What I know...and what they don't....
It's 6:07 on Christmas morning, and it is very, very good to be the Dad. Here are few thoughts that are uniquely Dadish at this point:
They don't know that I can hear them. Jackson and Grayson have bivouacked in Jackson's room until they think that it's ok to wake us up and open presents. I hear them talking quietly, playing with a metal puzzle they found in their Christmas stocking last night (we open those Christmas eve) and wishing that Zion would wake up and settle this dilemma once and for all.
They don't know that we were up way late last night. It took the boys forever to go to sleep....I chalk it up to one part excitement, two parts overdose on Christmas cookies, but they were wonderfully polite and cute about it. Kels and I were up later than we needed to be, picking up the living room and kitchen and just enjoying being in one another's presence. She is more beautiful, more gracious and more wonderful than she was the first Christmas we spent together back in 1988.

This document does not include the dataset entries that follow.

First-principles data

- InGa3Se4 in Cm, sheet, 2 layers: DFT-LDA (remark: doubtful) CBM depth below vacuum 4.26 eV
- ferruccite (NaBF4), (001) slab, 10.4 Å slab: GGA-PBE CBM depth below vacuum 1.73 eV
- Li2Te, film, in (111) orientation,, ≈11 Å thick, Li → In substitution at the outermost Li sites: GGA-PBE CBM depth below vacuum 2.78 eV
- BiSb3Se2Te4, neutral Se vacancy (next to 1 Bi and 5 Sb) in a sheet, 20-atom cell: revPBE CBM depth below vacuum 4.07 eV
- Ga4Al2Sb3As3 in Cm, (010) surface, 6.3 Å film: GGA-PBEsol CBM depth below vacuum 4.84 eV
- monoclinic AlNbO4 in C2/m, (100) surface, 11.6 Å film: GGA-PBEsol CBM depth below vacuum 4.37 eV
- orthorhombic ZnAl2P2I2 in Fmm2, freestanding sheet, 2-layer: DFT-LDA (remark: doubtful) CBM depth below vacuum 4.16 eV
- monoclinic MgZn3O4 in Cm, (010) slab, 4.9 Å slab: r2SCAN meta-GGA CBM depth below vacuum 3.63 eV
- orthorhombic Ta2O5 in Pmmn, (010) slab, 19.5 Å slab: GGA-PBEsol CBM depth below vacuum 4.73 eV; vs experimental value: Ta2O5 (phase not stated): electron affinity 3.3 eV
- Hf2ZrS6, sheet: PW91 CBM depth below vacuum 5.23 eV
- orthorhombic Ga3As2Sb in Imm2, (010) slab, 12.3 Å slab: GGA-PBEsol CBM depth below vacuum 4.04 eV
- SiGe5P6, sheet: r2SCAN meta-GGA (remark: doubtful: the result may have an error that comes from the set-up or the analysis) CBM depth below vacuum 4.07 eV
- Zr4Se4Te3S, freestanding sheet: GGA-PBE (remark: doubtful) CBM depth below vacuum 4.94 eV
- trigonal Cd3S2Se in P3m1, (11-20) slab, 8.5 Å slab: r2SCAN meta-GGA CBM depth below vacuum 4.23 eV
- corundum-type In2O3, (0001) slab, 9.7 Å slab: GGA-PBE CBM depth below vacuum 5.01 eV; vs experimental value: In2O3 (Ia-3): electron affinity 4.5 eV
- orthorhombic K2PtS2 in Immm, (010) slab, 10.3 Å slab: DFT-LDA CBM depth below vacuum 4.09 eV
- trigonal ZrSn3Se8 in P-3m1, freestanding sheet, 2-layer: HSE06 hybrid DFT CBM depth below vacuum 5.65 eV
- orthorhombic BaS2 in Cmcm, (001) slab, 9.0 Å slab: RPBE CBM depth below vacuum 2.83 eV
- HfS3 in P21/m, sheet, 1 layer: HSE06@PBE CBM depth below vacuum 4.44 eV
- TiO2 in P6222, (11-20) surface, 9.5 Å film: r²SCAN+D3(BJ)-ATM CBM depth below vacuum 4.16 eV; vs experimental value: TiO2 (rutile, P42/mnm): electron affinity 4 eV (single crystal, derived from Au barrier height, assuming effective mass 9 m0, Au Schottky barrier)
- SiSe2 in I-42d, (110) surface, 8.5 Å film: GGA-PBE CBM depth below vacuum 4.30 eV
- CuPt-ordered In2AsSb, (11-20) slab, 4.5 Å slab: HSE06 hybrid DFT CBM depth below vacuum 3.36 eV
- rhombohedral Cs2ClBr in R-3m, (10-10) slab, 8.9 Å slab: GGA-PBE CBM depth below vacuum 1.95 eV
- InGaPAs in R3m, (11-20) surface, 6.1 Å film: WC CBM depth below vacuum 4.65 eV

The don't know that Jesus was right....it is better to give than to receive. We've known this as fact for a long time, but we're learning it as experience. To give away - without waiting for excessive resources that would make the giving pointless - is a way of life we want to display. Christmas morning with our boys is that on a micro level; we want to live it out on a macro level with those God brings our way.
The don't know what's under the tree....including the one thing they have consistently asked about since, oh...July. Since deciding that we're moving, each time it's been mentioned, it's been predicated with "I know we're not going to get this, but....". Nevertheless, out there in a big box, behind the recliner, is a basketball goal, pole and base.
They couldn't possible know how good it is to be the dad.